Noise-Related Audio Performance
Four of our standard audio measurements are so closely related I’ll discuss
them together. Our noise-level, excess-noise, noise-modulation, and linearity-error
tests combine to make things difficult for a player. It’s hard to perform
well on all four tests simultaneously, and if a player does poorly in one of
these tests, at least one of the others will usually show nonideal behavior
as well.
The most conventional and easiest to understand is noise level, which measures
how far the player’s inherent background noise (consisting of hiss as well
as hum and buzzes from the power supply) falls below our standard reference
level, which is not full output but 20 dB below that (–20 dBFS). All of
our noise-level measurements use A-weighting, which (approximately) corrects
for how the ear’s sensitivity to low-level sounds varies with frequency.
We also use a special “dither” signal (random extremely low-level
noise) for this test, not an all-zeroes data stream as in other methods of measuring
noise, so the figure representing theoretically perfect performance is not minus
infinity (–•) but is instead set by the resolution of the medium.
The resulting noise-level figure should be as close as possible to the theoretical
minimum without going lower. For 16-bit CD audio, perfect performance is –75.9
dB. For DVD-Audio using 24-bit data, perfect performance would be 48.16 dB lower,
or –124.1 dB. I don’t expect any DVD-Audio player ever to measure
that low, however. Most players will be closer to 20-bit performance, or -100.0
dB, at which level a perfect DVD-Audio recording should have absolutely no audible
background hiss at any reasonable listening volume.
Excess-noise figures explicitly measure a player’s departure from an ideal
level of background noise. For a CD player, this test — which so far is
exclusive to Sound & Vision — quantifies how much higher (or lower)
than perfect the player’s output level is with four types of signal: 16-bit
(EN16) and quasi-20-bit (EN20) dither, both with and without a low-level sine-wave
signal superimposed, in a frequency band that’s squarely within the ear’s
region of greatest sensitivity. Ideally, all excess-noise figures should be
0 dB, meaning that the player adds no noise or distortion to the dither signal
in the frequency band we look at. In practice, we’ve seen 0-dB EN16 and
single-digit EN20 performance with CDs played on the latest DVD-Audio gear.
If the results aren’t exactly zero, then the “with sine tone”
figures should be within 1 dB of the “without sine tone” figures.

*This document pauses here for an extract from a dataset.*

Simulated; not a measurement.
{"step": "CHCHCHCC* → CCHCHCC* + H*", "face": "Ru(10-11)", "about": "Part of a network of reactions for the thermal atomic layer deposition of Ru on itself. The slab was cut from the crystal at rev-vdW-DF2's lattice (a = 2.711, c = 4.276 Å), and is 6.5 Å thick, with its lowest 50% of atoms held. In rev-vdW-DF2 its surface energy is 10% above that of the lowest face that was tried, (0001). In rev-vdW-DF2's tests of this slab with Cl, CO and an adatom, a finer k-mesh than the energies' moved an energy of adsorption by up to 0.02 eV (1.0%), a wider cell (where the site was the same) by 0.008 eV (0.4%), and more held layers by 0.09 eV (4.8%), where the percentages are of those energies' mean size.", "method": "Plane-wave PAW DFT in our DFT code. rev-vdW-DF2 made the structures and vibrations, from starts that learned potentials proposed, and r²SCAN+rVV10, optB88-vdW and RPBE are single points on those structures. optB88-vdW is close kin to rev-vdW-DF2, so their agreement shows little, and RPBE has no dispersion, so it binds large fragments too weakly. A star marks what is adsorbed. Each fragment is alone in its cell on a clean face, where a film that grows is crowded and rough. Energies are electronic, with no zero-point energy unless they say so. The slab is Ru56, with its lowest 28 atoms held, in a cell of 0.93 nm² by 22.5 Å, with a dipole correction. Its k-mesh is 2×2 shifted for structures and 3×3 for energies, which are extrapolated from a Gaussian smearing of 0.2 eV. Each energy had a search for lower electronic states. rev-vdW-DF2's also tested for a magnet, and the other methods have spin only where it found one. Reactants and products are each at their lowest found, and apart, from runs that aren't among those timed here. Atoms count as bonded within 1.22 times the sum of their covalent radii plus 0.1 Å, and hollows of different stacking aren't told apart.", "search": "The learned potential PET-MAD began 18 scans and 40 guesses with the bonds half made, and refined the lowest, which it also tried at 24 other places. Another learned potential climbed from 32 copies of the lowest tops. DFT tried 3 of the lowest paths, and a lower one may exist. Moves between sites and conformers are taken to be faster than the step. One calculator jumped between all these structures, which is the likely cause of any warning on its trajectory's energy.", "known_errors": ["Against 15 barriers of small molecules on Ru, Rh, Ir and NiAl, derived from measurements (three are those of functionals that match molecular beams, one of them RPBE), the mean absolute error was 0.41 eV (46% of the mean size) in rev-vdW-DF2, 0.50 (55%) in r²SCAN+rVV10, 0.35 (39%) in optB88-vdW and 0.16 (18%) in RPBE. On average rev-vdW-DF2 put the 7 from the gas 0.56 eV (77%) too low, the 5 splittings on the surface 0.29 eV (31%) too low and the 3 recombinations 0.28 eV (22%) too high. In rev-vdW-DF2, 29 differences between them of over 0.2 eV (0.87 on average) were 58% off, and 86% had the right sign. So rev-vdW-DF2 missed our pass mark (0.2 eV and 25%, with differences under 50% off and 85% right in sign). RPBE met it. Trends between faces are barely tested. No measured case had a halogen, a precursor or a large ligand, or was on Mo or a silicide.", "A random 162 steps were searched again on PET-MAD alone, about three times as hard and from another seed. In rev-vdW-DF2 its top was over 0.1 eV lower (about 14% of a typical barrier) in 24, and that much higher in 11. Only 10 of the lower ones were converged saddles that lead to the products, and those were at most 0.5 eV lower.", "As a test of the program alone, VASP made r²SCAN+rVV10 single points on the same structures for 83 steps of smaller fragments without spin. Its barriers differed from our DFT code's by a mean 0.003 eV (0.5% of their mean size), and by at most 0.01."], "outcome": "The top is a saddle that was converged on DFT's forces, with a negative curvature along its mode. DFT relaxations from its two sides gave the structures before and after it.", "top_above_the_reactants_eV": {"rev-vdW-DF2": 0.4, "r²SCAN+rVV10": 0.38, "optB88-vdW": 0.54, "RPBE": 0.5, "range": "0.16 eV, 35% of their mean size (0.16 eV without RPBE)"}, "reaction_energy_eV": {"rev-vdW-DF2": -0.28, "r²SCAN+rVV10": -0.3, "optB88-vdW": -0.23, "RPBE": -0.36, "range": "0.13 eV, 44% of their mean size (0.07 eV without RPBE)", "signs": "agree"}, "rates": {"about": "By transition-state theory, at kT/h over the highest in free energy of the top and the two sides, with no tunnelling, diffusion or count of equivalent paths. Where two fragments meet, a constant is per site, and is to be multiplied by both coverages. The adsorbate's atoms vibrate harmonically on a rigid slab, with imaginary modes and those under 50 cm⁻¹ raised to that, which understates the entropy of what is loosely bound.", "°C": [200, 300, 400], "forward": {"rev-vdW-DF2_zero_point_change_to_the_top_eV": -0.16, "rev-vdW-DF2_prefactor_over_the_top_at_300_°C_per_s": "1.1e+13", "log10_rate_constant_per_s": {"rev-vdW-DF2": [10.4, 11.0, 11.3], "r²SCAN+rVV10": [10.6, 11.1, 11.5], "optB88-vdW": [8.9, 9.7, 10.3], "RPBE": [9.4, 10.1, 10.6], "range": [1.7, 1.4, 1.2], "range_without_RPBE": [1.7, 1.4, 1.2]}}, "backward": {"rev-vdW-DF2_zero_point_change_to_the_top_eV": -0.02, "rev-vdW-DF2_prefactor_over_the_top_at_300_°C_per_s": "5.0e+12", "log10_rate_constant_per_s": {"rev-vdW-DF2": [5.6, 6.9, 7.8], "r²SCAN+rVV10": [5.6, 6.9, 7.8], "optB88-vdW": [4.7, 6.1, 7.1], "RPBE": [3.8, 5.4, 6.5], "range": [1.8, 1.5, 1.3], "range_without_RPBE": [0.9, 0.8, 0.7]}}}, "in_rev-vdW-DF2": {"apart": {"CHCHCHCC*": "C to 4 Ru; C to 2 Ru (×2); C to 1 Ru (×2)", "CCHCHCC*": "C to 4 Ru; C to 2 Ru; C to 3 Ru", "H*": "H to 3 Ru"}, "along_the_path": {"before": {"eV_against_the_top_on_the_structures_mesh": -0.25, "parting_C7–H8_Å": 1.15, "bonded": "C to 4 Ru; C to 2 Ru; C to 1 Ru (×2); C to 3 Ru; H to 1 Ru"}, "top": {"eV_against_the_top_on_the_structures_mesh": 0.0, "parting_C7–H8_Å": 1.54, "bonded": "C to 4 Ru; C to 2 Ru; C to 1 Ru (×2); C to 3 Ru; H to 1 Ru"}, "after": {"eV_against_the_top_on_the_structures_mesh": -0.51, "parting_C7–H8_Å": 2.61, "bonded": "C to 4 Ru; C to 2 Ru; C to 1 Ru (×2); C to 3 Ru; H to 2 Ru"}}, "at_the_top": {"bonds_to_the_slab_Å": {"C1–Ru(s)": [2.05, 2.09, 2.3, 2.34], "C2–Ru(s)": [2.08, 2.16], "C3–Ru(s)": [2.35], "C5–Ru(s)": [2.27], "C7–Ru(s)": [2.01, 2.03, 2.12], "H8–Ru(s)": [1.71]}, "own_bonds_Å": {"C1–C2": 1.36, "C2–C3": 1.42, "C3–H4": 1.09, "C3–C5": 1.47, "C5–H6": 1.09, "C5–C7": 1.43}, "bader_charge_e": -1.17, "bader_charges_e": {"C1": -0.41, "C2": -0.32, "C3": -0.03, "H4": 0.07, "C5": -0.07, "H6": 0.06, "C7": -0.43, "H8": -0.04}, "work_function_eV": {"clean": 5.2, "with_it": 4.66}, "d_band_centre_of_the_bonded_atoms_when_clean_eV": -1.38, "largest_move_of_a_slab_atom_Å": 0.15, "wavenumbers_cm-1": "892i 217 219 317 337 363 374 393 453 482 536 572 717 754 817 925 1014 1152 1258 1326 1530 1716 3052 3072", "structure_Å": "C1 0.00 0.00 0.94; C2 -1.18 -0.10 1.60; C3 -2.32 0.51 2.17; H4 -2.26 1.28 2.94; C5 -3.55 -0.28 1.96; H6 -4.44 -0.11 2.57; C7 -3.33 -1.45 1.18; H8 -4.47 -2.46 1.38; Ru(s) 1.06 -1.38 -0.23; Ru(s) 1.05 1.31 -0.24; Ru(s) -1.60 -1.49 0.11; Ru(s) -1.63 1.39 0.10; Ru(s) -3.88 -0.01 -0.27; Ru(s) -3.88 -2.80 -0.19"}}, "run_times": ["a search for a fragment's poses with the learned potential PET-MAD (64 atoms): 309 s on 16 vCPUs (AMD EPYC).", "a search for a step's saddles with the learned potential PET-MAD (64 atoms): 504 s on 16 vCPUs (AMD EPYC).", "rev-vdW-DF2 search for a saddle and its ends in our DFT code, with the learned potential PET-MAD choosing the steps, 2 runs (64 atoms): 305 to 534 s each on 16 vCPUs (AMD EPYC, Intel Xeon).", "rev-vdW-DF2 relaxation of a slab in our DFT code (56 atoms): 27 s on 16 vCPUs (AMD EPYC).", "rev-vdW-DF2 single point on a slab in our DFT code, with a search for lower electronic states, 3 runs (56 to 64 atoms): 19 to 384 s each on 16 vCPUs (AMD EPYC, Intel Xeon).", "r²SCAN+rVV10 single point on a slab in our DFT code, with a search for lower electronic states, 2 runs (56 to 64 atoms): 134 to 209 s each on 16 vCPUs (AMD EPYC).", "optB88-vdW single point on a slab in our DFT code, with a search for lower electronic states, 2 runs (56 to 64 atoms): 45 to 64 s each on 16 vCPUs (AMD EPYC).", "RPBE single point on a slab in our DFT code, with a search for lower electronic states, 2 runs (56 to 64 atoms): 29 to 65 s each on 16 vCPUs (AMD EPYC, Intel Xeon).", "searches for saddles and their ends with a learned potential, and not DFT (64 atoms): 15 s on one shared H100.", "rev-vdW-DF2 force constants of an adsorbate by finite differences in our DFT code, 2 runs (64 atoms): 283 to 515 s each on 16 vCPUs (AMD EPYC, Intel Xeon)."]}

When it comes to DVD-Audio playback, the excess-noise figure represents, again,
the amount of noise added to a theoretically perfect 24-bit signal. I don’t
expect ever to see 0-dB EN24 results. Probably the best that can be expected
is approximately 20-bit performance, or excess noise around +24.1 dB. As long
as a player comes close to that figure, its inherent noise is unlikely to ever
be audible.
Noise modulation measures how much the background-noise and distortion levels
change as the signal level changes over a very wide range. Ideally, it should
be 0 dB. Typical, and excellent, values for CD playback are less than 0.5 dB,
with noise modulation figures as great as 3 dB usually being of no audible consequence.
Linearity error measures the level difference, plus or minus, between a –90-dB
signal on our test CD-R and the player’s analog output as it plays that
track. Such very low-level recorded signals often prove difficult to reproduce
accurately, but errors are still usually much less than a decibel (zero error
is ideal). A relatively large error (greater than 1 dB) often shows up also
as noise modulation (which can be generated by the same mechanisms as a negative
linearity error) or higher-than-theoretical noise or excess-noise figures (a
positive error).
Ranking the Readings
Given the generally high level of performance we’ve been seeing from recent
DVD players, not all the measurements we’ve been making are now of equal
importance for your buying decision. You can usually skim over the audio frequency
response and distortion measurements. All of these are unlikely to be less than
very good. The notes at the end of “in the lab” will mention anything
unusual.
Some other measurements might be irrelevant for a different reason, not because
every player is equally good but because they don’t apply to your viewing
situation. If your TV doesn’t have component-video connections, the two
component-output measurements have no bearing. In-player letterboxing is very
important if you’re watching on a 4:3 screen, irrelevant with a widescreen
16:9 set.
If I had to pare down the lab-test figures to the minimum that could be decisive
in choosing one player over another, I’d rely on luminance frequency response
and in-player letterboxing for video. On the audio side, the excess noise and
noise modulation results should hold sway because, of all our audio tests, they’re
the hardest things to get right.
Of course, such a minimalist view assumes that your mind hasn’t already
been made up by some other, more subjective aspects of the players’ performance
— things we can’t measure in the lab but that our reviewers always
discuss in detail in their reports. How easy it is to use the remote control,
for instance, or to find what you need in the onscreen menus are things that
should weigh just as heavily in your purchase decision as the most important
lab results, and maybe even more so.